## AIM OF THE TASK
Answer these questions from the passage on the working memory experiments.
(a) In the accuracy results, were participants more accurate when categories repeated or when they changed?
(b) Was the interaction of the two control operations on accuracy significant?
(c) What did the researchers first seek to replicate in Experiment 2?

-------- READING TEXT

When testing performance accuracy, significant main effects of category operation, F(1, 29) = 40.03, p < .001, ηp2 = .580, and task operation, F(1, 29) = 20.24, p < .001, ηp2 = .411, emerged, such that participants were more accurate when categories repeated than when they changed, and also more accurate when tasks repeated than on task update trials (see Table 1). There was no significant interaction of the two control operations, F(1, 29) = 0.79, p = .382, ηp2 = .026.

Table 1 Descriptive statistics for Experiment 1

Taken together, the results of Experiment 1 indicate that executing an updating operation in either declarative or procedural WM did not increase the time needed to execute an updating operation in the other domain, but rather decreased RTs relative to the sum of each control operation in isolation. As we described above, the significant subadditive RT interaction could be attributed to two potential underlying cognitive architectures. First, it is possible that declarative and procedural updating processes in WM are able to proceed, at least partially, in parallel—for instance, via two independent gating mechanisms. This finding would be consistent with models of separable declarative and procedural stores, as well as with factor-analytic work suggesting that the latent variables of updating and shifting are cognitively dissociable (Miyake & Friedman, 2012; Miyake et al., 2000; Oberauer, 2009; Risse & Oberauer, 2010). Alternatively, it is possible that the two operations are not independent but mutually facilitative—for instance, due to reliance on a shared control process such as the opening of a gating mechanism that, once activated, can benefit both types of operations, or due to one updating operation “priming” the other. Before trying to tease apart these two alternative possibilities (in Exp. 3), in Experiment 2 we first sought to replicate the subadditive interaction observed in Experiment 1, while ruling out the possibility that the interaction could have been driven by differences in response uncertainty across conditions.

----------------
-------- EXERCISE DATA

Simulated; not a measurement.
{"formula": "NaBrO3", "space_group": "P2_13", "property": "relaxed structure and ground state", "method": {"name": "revPBE+D3", "program": "dft", "in_general": "The crystal is relaxed with density functional theory in a plane-wave PAW code, using revPBE+D3, with spin. That is revPBE, a GGA functional, with the D3(BJ) correction for dispersion forces. DFT starts from a learned potential's guess (PET-MAD or PET-OMat) where that lies near the starting structure, and from the starting structure too where the guess goes far. A few collinear magnetic orders are tried wherever a moment survives, and the relaxation keeps the starting symmetry unless such an order lowers it. All this is at 0 K, for perfectly ordered crystals, without zero-point energy, spin–orbit coupling or a Hubbard U."}, "structure": {"cell": {"a": 6.749}, "sites": [["Na", "4a", 0.0766, 0.0766, 0.0766], ["Br", "4a", 0.4052, 0.4052, 0.4052], ["O", "12b", 0.0054, 0.2147, 0.4]], "relaxed_in": "revPBE+D3", "starting_structure": "a measured one from the Crystallography Open Database", "before_relaxation": {"space_group": "P2_13", "cell": {"a": 6.707}, "sites": [["Na", "4a", 0.0775, 0.0775, 0.0775], ["Br", "4a", 0.4067, 0.4067, 0.4067], ["O", "12b", 0.0085, 0.2118, 0.4036]]}}, "values": {"volume_Å3_per_atom": 15.37, "density_g_per_cm3": 3.26, "formation_energy_eV_per_atom": -0.585, "band_gap_eV": 4.6, "least_direct_gap_eV": 4.6, "magnetic_order": "none"}, "measured": ["Measured at an unlisted temperature: a = 6.707 Å (Abrahams and Bernstein, Acta Crystallographica B 33, 3601, 1977; COD 2106225). The relaxed volume is 1.9% larger. In the measured cell, the relaxed fractional coordinates put every atom within 0.04 Å of its measured place."], "notes_on_the_results": {"notes": ["Relaxed NaBrO₃: space group P2_13, 20 atoms in the primitive cell, 15.37 Å³ per atom, 3.26 g/cm³", "Neighbours: Na has 6 O (3 at 2.42 and 3 at 2.51 Å) [NaO₆ octahedron, angles 82 to 106°]. Br has 3 O at 1.69 Å [BrO₃ trigonal pyramid]. O has 1 Br at 1.69 Å and 2 Na at 2.42 and 2.51 Å.", "Formation energy: −0.585 eV per atom, from bcc Na (space group Im-3m), solid Br₂ (space group Cmce) and O₂ molecules.", "Magnetism: no moments survive from a start with parallel spins.", "Band gap (revPBE+D3): 4.60 eV, direct, at a point near k = (0.4, 0, 0). The valence bands are as high at a point near k = (0.4, 0, 0.13), to within 0.01 eV. Here k is in the reciprocal axes of the conventional cell."]}, "run_times": {"this_calculation": ["revPBE+D3 single point, 2 runs (20 atoms): 5 s (128 k-points) and 6 s (32 k-points, spin-polarised) on 4 vCPUs (AMD EPYC).", "revPBE+D3 relaxation (20 atoms, 32 k-points, 6 steps): 14 s on 4 vCPUs (AMD EPYC).", "revPBE+D3 single point with band energies, 2 runs (20 atoms, 32 k-points): 16 s (bands at 32 k-points) and 24 s (bands at 33 k-points) on 4 vCPUs (AMD EPYC).", "s-dftd3, D3 dispersion energies at several volumes (20 atoms): 1 s on 4 vCPUs (AMD EPYC).", "Together these used 4.4 vCPU-minutes."]}}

----------------

## RESULT OF THE EXERCISE
(a) They were more accurate when categories repeated.
(b) No. The interaction was not significant, F(1, 29) = 0.79, p = .382, ηp2 = .026.
(c) They sought to replicate the subadditive interaction observed in Experiment 1, while ruling out the possibility that it was driven by differences in response uncertainty across conditions.